Monday, July 23, 2012

Vampire the Maquerade : Bloodlines

I bought this game in the Steam Sale recently after hearing good things about it. I've always loved Trokia's logo, it's so fitting!

Their games always had bugs and design was obviously prized higher than art or code but they were very good - perhaps that's a good trade-off - although perhaps not, as the company did go under (Makes me wonder who gets the money when it's sold on Steam). And that's not to knock their code they were doing advanced stuff and a sprawling RPG is hard to do, especially Trokia types where there are so many different variables - what have you done in the past, what stats do you have, what is your character background etc, etc all these affect the current plot line.

Bloodline's reminds me of Deus Ex a bit, the games have a similar grammar. Locked down 3d areas, skill specialization, computers to hack, doors to lock pick and feuding NPCs. I had to get the community patch to get the HUD textures to stop being a blurry mess and I still ran into a bug where a location was supposed to open up but didn't.

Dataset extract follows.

The energy gap in Cs₃Cu₂I₅ amounts to 3.8 eV. Take the energy gap of CsAu(IO₃)₄ to be 2.6 eV. Sc(IO₃)₃ has a 4.52 eV energy gap. What is the energy gap of LaOI? It is 4.82 eV.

The really pain of having a bug in games like this is the you're not sure if you're just stuck or the game has broken. That means you either waste time to ultimately discover you have to restart or hack your way out of the bug or you check online and ending spoiling part of the game.

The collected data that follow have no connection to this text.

formula, source, unit cell
"C7H2Br3N (P21/m, 173 K)", lab-measured, 16.62 Å³ per atom
SmCrO3 (Pm-3m), lab-measured, "a = 3.86 Å, 11.50 Å³ per atom"
Cs2PdI2Br4 (I4/mmm), lab-measured, "a = 8.49 Å, c = 9.085 Å, 36.38 Å³ per atom"
NaLaMgWO6 (C2/m), lab-measured, 12.05 Å³ per atom
Fe2(SeO3)3 (P63/m), lab-measured, "a = 7.872 Å, c = 7.326 Å"
"Tl2TeBr6 (P4/mnc, powder)", lab-measured, c = 10.682 Å
Mo3S7Cl4 (P21/c), lab-measured, 23.80 Å³ per atom
EuZn2Ge2 (P4/nmm), lab-measured, "a = 4.309 Å, c = 10.793 Å"
NaSbTe2 (Fm-3m), lab-measured, a = 6.317 Å
"RbGdS2 (R-3m, 293 K)", lab-measured, "a = 4.11 Å, c = 22.9 Å, 27.92 Å³ per atom"
"La2LiMoO6 (P21/c, powder, 299.7 K)", lab-measured, "a = 5.594 Å, b = 5.692 Å"
Cs3Sc2Cl9 (R-3c), lab-measured, "a = 12.704 Å, c = 18.109 Å, 30.13 Å³ per atom"
BaGd2CoO5 (Immm), lab-measured, "a = 3.77 Å, b = 5.86 Å, c = 11.62 Å, 14.26 Å³ per atom"
"Lu2O2S (P-3m1, powder)", lab-measured, c = 6.489 Å
"N2H8CuC3O4 (P21/c, 100 K)", lab-measured, 8.81 Å³ per atom
Ba3ScInCu2S2O5 (I4/mmm), lab-measured, a = 4.168 Å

The writing is very good, the characters have distinct voices and interesting personalities which isn't the case in a lot of games. A lot of the interface has obviously been thrown together with little thought. Sometimes escape removes hud items, sometimes it takes you to the main menu. Where on a Windows OS you'd expect the OK button to be is the delete save game button! Also if you get trapped in the physics collision sound effects are continually fired off - this is a really easy bug to fix and it's hard to understand why it wasn't (even with deadline pressure, it's the kind of thing that would take a couple of minutes and could be done while thinking about how to tackle something more serious. This article goes someway to answering that I guess.)

One of my pet projects is a type of quest designer or adventure game designer where everything is spelt out as a dependency - basically a mini-version of Prolog with a nicer interface. Then the tree of possible options can just be brute-forced (or something more clever if I can think of it) and that will guarantee there can be no broken quests.